Further, as a matter of law, the omission of an evidentiary hearing inevitably caused a violation of rule 30(b)’s requirement that the judge “shall make such findings of fact as are necessary to resolve the defendant’s allegations of error of law” (emphasis supplied).  It similarly precluded any written explanation in support of the final two rulings.  Recorded reasoning serves multiple valuable purposes.  It guides the decision maker to the merits, assures the parties of a deliberative result, enables informed appellate review, and promotes public knowledge of, and confidence in, the rationality of judicial work.  See In the Matter of the Enforcement of a Subpoena, 463 Mass. 162, 174-175 n.6 (2012), quoting from S.J.C. Rule 3:09, Commentary to Canon 3(B)(9), as appearing in 455 Mass. 1301 (2009) (court, in discussion of the judicial deliberative privilege, “encourage[d] judges ‘to explain the basis for their decisions on the record. . . .  By helping litigants to understand the basis for decisions in cases, the judge also promotes public understanding of judicial proceedings’”).[3]  The ultimate source of respect for a judicial order is the quality of its reasoning.  An unreasoned order forfeits that resource.  Here the omission of findings and reasoning violates the standards of rule 30(b) and (c)(3), and places the one-word ruling under suspicion of arbitrariness.

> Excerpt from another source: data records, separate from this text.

Relaxed crystal structures

GeCl2 (Pnma), relaxed in r2SCAN+rVV10:
{"group": "Pnma", "cell": {"a": 8.278, "b": 3.741, "c": 9.62}, "sites": [["Ge", "4c", 0.4141, 0.25, 0.1744], ["Cl", "4c", -0.0179, 0.25, 0.8236], ["Cl", "4c", 0.1614, 0.25, 0.4436]]}

SiCl2 (Pnma), relaxed in r2SCAN+rVV10:
{"group": "Pnma", "cell": {"a": 13.057, "b": 3.945, "c": 6.578}, "sites": [["Si", "4c", 0.0459, 0.25, 0.0336], ["Cl", "4c", 0.0852, 0.25, 0.3348], ["Cl", "4c", 0.1754, 0.25, 0.857]]}

SnCl2 (Pnma), relaxed in r2SCAN+rVV10:
{"group": "Pnma", "cell": {"a": 14.791, "b": 4.154, "c": 5.634}, "sites": [["Sn", "4c", 0.1115, 0.25, 0.821], ["Cl", "4c", 0.7919, 0.25, -0.0006], ["Cl", "4c", 0.0345, 0.25, 0.2395]]}

GeBrCl (Pnma), relaxed in r2SCAN+rVV10:
{"group": "Pnma", "cell": {"a": 9.449, "b": 3.887, "c": 9.175}, "sites": [["Ge", "4c", 0.3196, 0.25, -0.0521], ["Cl", "4c", 0.4621, 0.25, 0.1557], ["Br", "4c", 0.8378, 0.25, 0.9421]]}

SnBrCl (Pnma), relaxed in r2SCAN+rVV10:
{"group": "Pnma", "cell": {"a": 8.221, "b": 4.322, "c": 10.042}, "sites": [["Sn", "4c", 0.2783, 0.25, -0.0554], ["Cl", "4c", 0.4893, 0.25, 0.1387], ["Br", "4c", 0.8569, 0.25, 0.9017]]}

Relaxed structures: Ag3Au

Films of Ag3Au with (111) faces were cut to different thicknesses. Each has the bulk's composition, and bare surfaces. The in-plane lattice was held at the bulk's, and all atoms relaxed.

The (111) surface of Ag3Au (Pm-3m), 4.7 Å film, relaxed in PBEsol (VASP):
8
Lattice="5.7369 0 0 -2.8685 4.9683 0 0 0 15.3411" pbc="T T F"
Ag 0 1.654 6.484
Au 2.868 1.656 6.481
Ag -1.436 4.141 6.484
Ag 1.436 4.141 6.484
Ag 1.432 0.827 8.857
Ag 4.305 0.827 8.857
Au 0 3.312 8.86
Ag 2.868 3.314 8.857

The (111) surface of Ag3Au (Pm-3m), 7.0 Å film, relaxed in PBEsol (VASP):
12
Lattice="5.7369 0 0 -2.8685 4.9683 0 0 0 17.6821" pbc="T T F"
Ag 0 1.652 6.502
Au 2.868 1.656 6.52
Ag -1.438 4.142 6.502
Ag 1.438 4.142 6.502
Ag 1.434 0.828 8.841
Ag 4.303 0.828 8.841
Au 0 3.312 8.841
Ag 2.868 3.312 8.841
Au 0 0 11.162
Ag 2.868 0.004 11.18
Ag 1.438 2.482 11.18
Ag 4.299 2.482 11.18

The (111) surface of Ag3Au (Pm-3m), 9.4 Å film, relaxed in PBEsol (VASP):
16
Lattice="5.7369 0 0 -2.8685 4.9683 0 0 0 20.0232" pbc="T T F"
Ag 0 1.652 6.514
Au 2.868 1.656 6.546
Ag -1.437 4.142 6.514
Ag 1.437 4.142 6.514
Ag 1.43 0.825 8.853
Ag 4.307 0.825 8.853
Au 0 3.312 8.856
Ag 2.868 3.317 8.853
Au 0 0 11.167
Ag -1.43 2.487 11.17
Ag 1.43 2.487 11.17
Ag 0 4.963 11.17
Ag 0 1.66 13.509
Au 2.868 1.656 13.477
Ag -1.431 4.138 13.509
Ag 1.431 4.138 13.509

Relaxed structures: TaAl5

A uniaxial stress strained TaAl5 along [0001]. Positive strain is tensile. The atoms and the rest of the lattice relaxed, so that the only stress is the imposed one.

TaAl5 (R-3c), +0.75% uniaxial strain along [0001], relaxed in PBEsol (Quantum ESPRESSO):
{"group": "R-3c", "cell": {"a": 5.0, "c": 26.645}, "sites": [["Al", "12c", 0, 0, 0.1699], ["Al", "18e", 0, 0.3439, 0.75], ["Ta", "6b", 0, 0, 0]]}

TaAl5 (R-3c), +1.5% uniaxial strain along [0001], relaxed in PBEsol (Quantum ESPRESSO):
{"group": "R-3c", "cell": {"a": 4.991, "c": 26.843}, "sites": [["Al", "12c", 0, 0, 0.1698], ["Al", "18e", 0, 0.3429, 0.25], ["Ta", "6b", 0, 0, 0]]}

TaAl5 (R-3c), +2.25% uniaxial strain along [0001], relaxed in PBEsol (Quantum ESPRESSO):
{"group": "R-3c", "cell": {"a": 4.982, "c": 27.042}, "sites": [["Al", "12c", 0, 0, 0.1698], ["Al", "18e", 0, 0.342, 0.25], ["Ta", "6b", 0, 0, 0]]}

TaAl5 (R-3c), +2.25% uniaxial strain along [0001], other dimensions held, relaxed in PBEsol (Quantum ESPRESSO):
{"group": "R-3c", "cell": {"a": 5.009, "c": 27.042}, "sites": [["Al", "12c", 0, 0, 0.1699], ["Al", "18e", 0, 0.3432, 0.75], ["Ta", "6b", 0, 0, 0]]}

2.  Merits:  applicability of Padilla to defendant’s claim.  By briefing and oral argument in this court, the defendant has contended that the District Court judge has implicitly applied the rule of Padilla, 559 U.S. at 374-375, to his motion:  that the failure of his counsel in 2005 to advise him of the risk of deportation resulting from a guilty plea denied him the effective assistance of counsel guaranteed by the Sixth Amendment to the United States Constitution.  As recounted, a one-word ruling deprives us of the findings and reasoning necessary for any intelligent review of the merits of the claim and of the decision.  Since the briefing and the oral argument of this case on February 11, 2013, two substantial decisions have shifted the doctrinal ground beneath a Padilla claim in Massachusetts.  The Commonwealth has commendably acknowledged them by subsequent letters in accordance with Mass.R.A.P. 16(l), as amended, 386 Mass. 1247 (1982).  Because today’s order of remand may lead to a decision of the Padilla merits by the judge, or an alternate judge, we summarize the general effect of these intervening precedents:  Chaidez v. United States, 133 S. Ct. 1103 (2013), and Commonwealth v. Sylvain, 466 Mass. 422 (2013).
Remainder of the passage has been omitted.